The lack of compromise in Dekker and Shane Black’s screenplay is most notable in the manner in which they treat their child protagonists. These kids swear, smoke, squabble and talk ‘virgins’ and ‘homos’. This initial relatability makes the peril that the gang later find themselves in wholly authentic and surprisingly doom-laden for such a picture.

These kids ..these children face real fear and witness actual death (sometimes by their own hand). Yet, they are not super-human, smart talking movie kids. They don’t roundhouse kick raptors around the face whilst crossing their arms and saying ‘Totally awesome!’. They are accordingly scared. They snivel. They whine. But they step up to the plate when they realize that there is no other option. Their courage realized via believable actions and executed with genuinely age-appropriate skills and capabilities.

Along the way they experience a decidedly non schmaltzy organic discovery of solidarity and, in Sean’s case, confirmation that his self-education in arts (yes, arts) previously mocked, or belittled, by so-called authority figures were of significant validity to him as a young man, a young man finding his way through a shitty world that is about to get far shittier if he doesn’t utilize his, now invaluable, edification.

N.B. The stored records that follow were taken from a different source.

Estimates, from a fitted model

For each compound: ML-estimated modulus of elasticity [GPa]; ML-estimated characteristic Debye temperature [kelvins]; ML-estimated total thermal conductivity [W m⁻¹ K⁻¹]; ML-estimated volume per atom [Å^3]; ML-estimated polycrystalline shear modulus [GPa]
TiTaCO: 334 510 18.3 10.83 134
iron monochloride: 38.4 215 3.18 19.20 14.2
ruthenium carbide: 399 587 73 9.85 162
Ba2CdSi2S7: 47.9 251 0.94 25.5 18.5
Ti3Al1.1C1.71N0.09: 291 734 30.8 13.04 124
SiPt3: 183 253 5.4 14.41 67
Mn4Si3Ti: 276 641 6.6 12.26 110
Fe0.97Ni0.03: 198 456 68 11.79 76
Pt0.9Rh0.1: 184 243 52 14.89 70
Pt0.12Ru0.88: 453 498 76 13.77 177
Cr5Ge2: 210 498 6.9 12.60 87
Gd0.8Pr0.2: 50 166 6.7 33.3 20.0
calcium zirconium borate: 160 589 7.9 11.18 62
Ta11.7Co1.3 [R-3m]: 216 266 19.9 17.41 79
Fe3.61Ge0.39Pd0.95: 153 346 20.8 12.94 55
Ho2Sb [P63/mmc]: 98 231 7.8 27.0 38.1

Surrogate-model predictions for real and hypothetical materials (not simulated directly).

Within ML-r2SCAN with hybrid band edges, amorphous B0.6Ti0.4O1.7 on SiGe (remark: a learned potential made the glass; this method failed a lab check) is found to have a conduction band discontinuity (B0.6Ti0.4O1.7 relative to SiGe) of 1.20 eV.

The (10-1) surface of GdHfScO5 in C2 was studied in ML-r2SCAN, where its E_surf equals 1.15 J/m2.

Within ML-PBEsol, a (211)-oriented Yb3GaC surface in Pm-3m, cubic is found to have a vacuum work function of 2.93 eV.

Within ML-HSE06, the (100) surface of CaMnF4 in P4/nbm (from the bulk band edges) is found to have a valence band maximum below the vacuum level of 7.41 eV.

At the ML-r2SCAN+rVV10 level, K2Mg2PAs [P4mm] shows a hole mass of 0.90 m_e.
According to ML-r2SCAN with HSE06 band edges, TaIr on AlGaN2(10-10) (remark: this method failed a lab check) has an electron barrier of 1.73 eV.
According to ML-r2SCAN+rVV10 with HSE06 band edges, monolayer BiOCl/Ti3C2Cl2 (remark: this method failed a lab check) has an electron barrier of -0.02 eV.
According to an ML model of a dielectric-dependent hybrid with spin–orbit coupling, K0.5Na0.5NbO3/NaSbO3 on K0.5Na0.5Ta0.75Nb0.25O3(001) (remark: this method failed a lab check) has a hole barrier from the first layer into the second of 0.66 eV.
At the ML-r2SCAN with HSE06's shift level, amorphous Nb oxynitride with 64% N (remark: a learned potential made the glass; this method failed a lab check) shows an estimated Tauc gap of 2.76 eV.
According to ML-r2SCAN meta-GGA, YTa6Ge6 [P6/mmm] has an energy of formation of -0.49 eV per atom.
According to ML-r2SCAN with HSE06's shift, amorphous silicon calcium oxynitride (Ca/(Si+Ca) = 0.17, N/(N+O) = 0.69) (remark: a learned potential made the glass; this method failed a lab check) has an estimated Tauc gap of 4.82 eV.
At the ML-r2SCAN meta-GGA level, CaAu2Sb [Fm-3m] shows an estimated band gap of 0.00 eV.
According to ML-HSE06 hybrid DFT, the (20-1) surface of Ag2SbO2(PO4) [C2/m] (from the bulk band edges) has an ionization potential of 7.61 eV.
According to ML-r2SCAN meta-GGA, the neutral indium vacancy in indium lutetium oxide InLu3O6 [P-1] (in the indium-rich limit) has a defect formation energy of 8.43 eV.
At the ML-r2SCAN meta-GGA level, a dilute Al impurity in fcc nickel shows a heat of solution from its element of -1.50 eV.
At the ML-r2SCAN meta-GGA level, the hafnium magnesium scandium nitride Hf15Mg2Sc3N20 [P-1] shows a plasma frequency of 5.26 eV.
At the ML-r2SCAN meta-GGA level, the (0 0 1) surface of rubidium lithium oxide RbLi4O3 [P4/mmm] shows a surface energy of 0.33 J/m².
According to ML-HSE06+D3, ordered Cd0.2Mg0.8O [Cm] has an estimated band gap of 3.44 eV.
At the ML-r2SCAN+rVV10 level, the Nb4AlC3(0001) (P6_3/mmc)/BeS(110) (F-43m) interface (remark: this method failed a lab check) shows a work of separation of 1.88 J/m².
At the ML-r2SCAN+rVV10 level, P63/mmc V2AlC(0001) on R-3c AlF3(01-12) (remark: this method failed a lab check) shows a work of separation of 1.18 J/m².
At the ML-r2SCAN with HSE06's shift level, amorphous Ge20Se58Te22 (remark: a learned potential made the glass; this method failed a lab check) shows an estimated Tauc gap of 1.28 eV.
According to ML-r2SCAN meta-GGA, the (112) surface of Rh2PtZn [I-4m2] has a work function of 4.99 eV.
At the ML-r2SCAN+rVV10 with HSE06 band edges level, a zirconium atom occupying a scandium lattice site in BaCuScTe2Se [Cmcm] (Δμ at the growth limit of lowest defect ΔH_f) (remark: further charges may be stable) shows a formation energy with Fermi level in mid gap of 0.25 eV.
According to ML-r2SCAN meta-GGA, KPu(PO4)2 (1 0 -1) [C2/m] (from the bulk band edges) has an ionization potential of 7.83 eV.
According to ML-r2SCAN meta-GGA, Pa2Si2O9 (1 0 1) [Pmmn] has a surface energy of 0.82 J/m².
At the ML-r2SCAN meta-GGA level, Hf5ON4 (0 0 1) [Immm] shows a work function of 2.25 eV.
According to an ML model of the study of adsorption in HSE06 (starting from r2SCAN's structures), the (2 1 1) surface of scandium selenide Sc3Se [P4_2/n] has an adsorption energy of OH by HSE06 of -2.82 eV.
According to ML-r2SCAN on a learned potential's paths, sulfur diffusing interstitially in uranium bismuth sulfide U7Bi4S4 [C2/m] (path: the easiest) has a migration barrier of 0.84 eV.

Which brings us to the monsters. These monsters are scary! They break policemen’s necks, they kill paramedics, they blow up the only black cast member with dynamite! Oh yes and they hold five year old girls aloft and scream ‘Give me the amulet ..YOU BITCH!’ into their faces. That moment alone had me pinned to the sofa in an adrenaline soaked soup of fear and excitement (and maybe a little bit of pee).

Although a heart felt tribute to the great movie monsters of filmland this little gem was especially appealing to an 80s kid because it dared to stick an affectionate middle- finger up at the stately Hammer Horror movies that were concurrently screened on our TVs ad nauseum. This movie opens with Van Helsing fucking up! It also depicts the classic character of the Wolf Man being kicked in the nuts! That singular boot to the balls kick starts the Squad’s ascendancy to a force to be reckoned with and also acted as the ultimate revenge for a legion of sleep deprived kids haunted by late night werewolf TV escapades.

The fact that the eclectic themes and elements of this movie did not result in a tonal mess in the fashion of Roland Emmerich’s pre-blockbuster Amblin aping offerings (ie. ‘Ghost Chase’, ‘Making Contact’) is something of a commendable achievement. The fact that it is a mini-classic is astronomically remarkable!

This is all down to one man; Fred Dekker. His direction is assured, the performances he secured from his adolescent thesps are pitch perfect and his ability to ping-pong from humourous to heartfelt to horrific is seamless. A blueprint I have attempted to apply to my own stuff.

Possibly due to its impossibility to pigeon-hole, ‘The Monster Squad’ does not get mentioned alongside either horror/comedy giants such as ‘An American Werewolf in London’, ‘Gremlins’ or ‘Fright Night’ or uttered in the same breath as kids’ fantasy classics such as ‘Ghostbusters’, ‘The Goonies’ or ‘Back to the Future’. But this film deserves its day in the sun as much as its lead antagonist does.

‘The Monster Squad’ was the first VHS I ever owned (#1 Christmas gift from mum and dad), it became a gateway drug to more ‘adult’ horror movies and simultaneously egged on my love for horror/comedy. A character’s t-shirt encouraged me to pick up my first Stephen King book. I even spent a good part of a year drawing the entire movie in comic book form!

Needless to say, this was a very formative movie for me. On a dark Saturday night, one week after my birthday, a miniature me was filled with inspiration, awe, wonder and joy. Don’t bother looking for it, it’s long gone now.